ACTIVITY — Reproduce word for word, from the entries below, the line with "MgNi5P2 [Immm] by", the line with "0.795 GPa | - |", and every line between them, and nothing more.

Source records

* * *

Simulation summary

- CsInBr3 [Fm-3m], (110) surface, 16.1 Å film: r2SCAN+rVV10 conduction band minimum below the vacuum level 4.3 eV
- Mn3GeC [R-3m]: PBEsol density of states N(E) averaged over approximately EF ± 0.4 eV 0.738 states/eV per atom, spin polarization P close to the Fermi level -26.71 %, highest spin magnetic moment among all atomic sites 0.892 μ_B
- ordered Ba0.5Ca0.5Pb2 [Pnma]: PBEsol V/N 32 Å³/atom
- intermetallic CoIn6 [P4/mmm], In-site Zn (Zn_In) (site 1 of 3), 1 in 24: PET-MAD-S 1.6 (machine-learned potential) substitution energy E_sub 0.2 eV
- ordered Ga0.25Al0.75P0.5Sb0.5 [Cm], P-site Se (Se_P) (next to 2 Al and 2 Ga), 1 in 12: r2SCAN+SOC (remark: doubtful) substitution energy E_sub 0.4 eV
- MgLa2GeO6 [R-3], W substituting for La, 1 in 6: HSE06 (remark: doubtful: it includes the strain energy of another functional's geometry) substitution energy E_sub 8.4 eV
- vanadium selenide V5Se4 [I4/m], vanadium-site Si (Si_V) (12-fold site), 1 in 15: MS1 density of states N(E) averaged over approximately EF ± 0.4 eV 0.517 states/eV per atom
- Zr5Ti3N8 [P2/m], neutral Ti vacancy (site 3 of 3), 32-atom cell: LDA density of states N(E) averaged over approximately EF ± 0.4 eV 0.332 states/eV per atom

Computed values

GGA-PBEsol run on FeCoNi2 (P4mm), (110) surface, 5.2 Å thick film finished: density of electronic states g(E) within roughly 0.2 eV on either side of the Fermi level = 1.313 states/eV per atom, spin polarisation near the Fermi level = -68.25 %, maximum spin magnetic moment on a single atom = 2.904 μB
r²SCAN+D3(BJ) run on silver monoxide (P42/mmc), (101) surface, 11.1 Å thick film finished: density of electronic states g(E) within roughly 0.2 eV on either side of the Fermi level = 0.458 states/eV per atom
LDA run on CdI2-type FeBr2 (P-3m1) finished: density of electronic states g(E) within roughly 0.2 eV on either side of the Fermi level = 1.267 states/eV per atom, ⟨v_F⟩ = 0.819 10⁵ m/s, spin polarisation near the Fermi level = -100 %, maximum spin magnetic moment on a single atom = 3.328 μB; vs expt.: ordered moment = 4.2 μB (for Fe, 4.2 K)
rev-vdW-DF2 run on fcc copper, (311) surface, 14.0 Å thick film finished: density of electronic states g(E) within roughly 0.2 eV on either side of the Fermi level = 0.313 states/eV per atom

Mn$_2$CoIn [F$\bar{4}$3m, #216], V$_{Mn}^{0}$ defect (next to 4 Co and 4 Mn), supercell size: 32 atoms by PBEsol+DMFT -> largest screened d-shell local moment in the paramagnetic phase 3.272 μ_B, highest instantaneous on-site magnetic moment of the d electrons 3.495 μ_B
CaV$_2$O$_5$ [P2$_1$/m, #11] by PBEsol+DMFT -> largest screened d-shell local moment in the paramagnetic phase 0.997 μ_B, highest instantaneous on-site magnetic moment of the d electrons 1.579 μ_B
La$_3$FeAl$_3$Si$_2$ [P31m, #157], V$_{Al}^{0}$ defect, supercell size: 27 atoms by PBEsol+DMFT (remark: doubtful: the cells may differ in a second way, such as a distortion that only some of them made, so their differences needn't come from the stated change) -> largest screened d-shell local moment in the paramagnetic phase 1.365 μ_B, highest instantaneous on-site magnetic moment of the d electrons 2.133 μ_B
Ti$_2$VAu [P4$_2$/mmc, #131] by PBEsol+DMFT -> largest screened d-shell local moment in the paramagnetic phase 0.563 μ_B, highest instantaneous on-site magnetic moment of the d electrons 2.064 μ_B
MgNi5P2 [Immm] by PBEsol+DMFT -> largest screened d-shell local moment in the paramagnetic phase 0.085 μ_B, highest instantaneous on-site magnetic moment of the d electrons 0.986 μ_B, QP mass enhancement 1.312
GdFe$_2$B$_2$ [I4/mmm, #139] by PBEsol+DMFT -> largest screened d-shell local moment in the paramagnetic phase 0.439 μ_B, highest instantaneous on-site magnetic moment of the d electrons 1.745 μ_B, QP mass enhancement 1.546
Co [P6/mmm, #191] by PBEsol+DMFT -> largest screened d-shell local moment in the paramagnetic phase 0.804 μ_B, highest instantaneous on-site magnetic moment of the d electrons 1.615 μ_B, QP mass enhancement 2.301
LiZrRhSn [F$\bar{4}$3m, #216], (110) surface, 4.5 Å thin film by PBEsol+DMFT -> largest screened d-shell local moment in the paramagnetic phase 0.051 μ_B, highest instantaneous on-site magnetic moment of the d electrons 1.176 μ_B
V$_3$Al [Pm$\bar{3}$n, #223], Mo$_{Al}$ defect, 1 of 8 replaced by PBEsol+DMFT -> largest screened d-shell local moment in the paramagnetic phase 0.438 μ_B, highest instantaneous on-site magnetic moment of the d electrons 1.939 μ_B
Cu$_2$MoSe$_4$ [P$\bar{4}$2m, #111] by PBEsol+DMFT -> largest screened d-shell local moment in the paramagnetic phase 0.000 μ_B, highest instantaneous on-site magnetic moment of the d electrons 1.754 μ_B
La$_4$Ni$_3$Pb$_4$ [R3, #146], Ni$_{Pb}^{0}$ defect (7-fold site), supercell size: 33 atoms by PBEsol+DMFT -> largest screened d-shell local moment in the paramagnetic phase 0.105 μ_B, highest instantaneous on-site magnetic moment of the d electrons 1.016 μ_B
Cs$_2$KMoCl$_6$ [Fm$\bar{3}$m, #225] by PBEsol+DMFT -> largest screened d-shell local moment in the paramagnetic phase 2.828 μ_B, highest instantaneous on-site magnetic moment of the d electrons 3.010 μ_B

DFT results

| compound | space group | system | method | result | experiment |
|---|---|---|---|---|---|
| monoclinic GaInP₂ | Cm, monoclinic | uniaxial strain ∥ [100]: +0.75% | PBEsol | calculated minimum direct energy gap 0.692 eV | unstrained GaInP2 (alloy, F-43m): band gap 1.9 eV (295 K) |
| tetragonal Ba₄KSb₃O | I4/mcm, tetragonal | uniaxial strain ∥ [001]: +2% | MACE-MPA-0 (machine-learned potential) | ΔE vs. the undeformed cell 1.801 meV/atom; uniaxial stress (tension positive) 0.795 GPa | - |
| Fe | Fm-3m | - | PBEsol | ρ 9.384 g cm⁻³; ⟨d_NN⟩ 2.409 Å; length of lattice vector a 3.406 Å; mean Fe-site bond distance (CN = 12) 2.409 Å | a = 3.591 Å (γ, fcc, 295 K); Fe (bcc, Im-3m): density 7.8 g/cm³ |
| orthorhombic AlSc₆N₇ | Immm, orthorhombic | - | PBE | ρ 4.203 g cm⁻³; ⟨d_NN⟩ 2.207 Å; length of lattice vector a 3.150 Å; unit-cell edge length b 4.494 Å; c 22.04 Å; mean Al-site bond distance (CN = 6) 2.174 Å | - |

* * *

ANSWER BELOW —
MgNi5P2 [Immm] by PBEsol+DMFT -> largest screened d-shell local moment in the paramagnetic phase 0.085 μ_B, highest instantaneous on-site magnetic moment of the d electrons 0.986 μ_B, QP mass enhancement 1.312
GdFe$_2$B$_2$ [I4/mmm, #139] by PBEsol+DMFT -> largest screened d-shell local moment in the paramagnetic phase 0.439 μ_B, highest instantaneous on-site magnetic moment of the d electrons 1.745 μ_B, QP mass enhancement 1.546
Co [P6/mmm, #191] by PBEsol+DMFT -> largest screened d-shell local moment in the paramagnetic phase 0.804 μ_B, highest instantaneous on-site magnetic moment of the d electrons 1.615 μ_B, QP mass enhancement 2.301
LiZrRhSn [F$\bar{4}$3m, #216], (110) surface, 4.5 Å thin film by PBEsol+DMFT -> largest screened d-shell local moment in the paramagnetic phase 0.051 μ_B, highest instantaneous on-site magnetic moment of the d electrons 1.176 μ_B
V$_3$Al [Pm$\bar{3}$n, #223], Mo$_{Al}$ defect, 1 of 8 replaced by PBEsol+DMFT -> largest screened d-shell local moment in the paramagnetic phase 0.438 μ_B, highest instantaneous on-site magnetic moment of the d electrons 1.939 μ_B
Cu$_2$MoSe$_4$ [P$\bar{4}$2m, #111] by PBEsol+DMFT -> largest screened d-shell local moment in the paramagnetic phase 0.000 μ_B, highest instantaneous on-site magnetic moment of the d electrons 1.754 μ_B
La$_4$Ni$_3$Pb$_4$ [R3, #146], Ni$_{Pb}^{0}$ defect (7-fold site), supercell size: 33 atoms by PBEsol+DMFT -> largest screened d-shell local moment in the paramagnetic phase 0.105 μ_B, highest instantaneous on-site magnetic moment of the d electrons 1.016 μ_B
Cs$_2$KMoCl$_6$ [Fm$\bar{3}$m, #225] by PBEsol+DMFT -> largest screened d-shell local moment in the paramagnetic phase 2.828 μ_B, highest instantaneous on-site magnetic moment of the d electrons 3.010 μ_B

DFT results

| compound | space group | system | method | result | experiment |
|---|---|---|---|---|---|
| monoclinic GaInP₂ | Cm, monoclinic | uniaxial strain ∥ [100]: +0.75% | PBEsol | calculated minimum direct energy gap 0.692 eV | unstrained GaInP2 (alloy, F-43m): band gap 1.9 eV (295 K) |
| tetragonal Ba₄KSb₃O | I4/mcm, tetragonal | uniaxial strain ∥ [001]: +2% | MACE-MPA-0 (machine-learned potential) | ΔE vs. the undeformed cell 1.801 meV/atom; uniaxial stress (tension positive) 0.795 GPa | - |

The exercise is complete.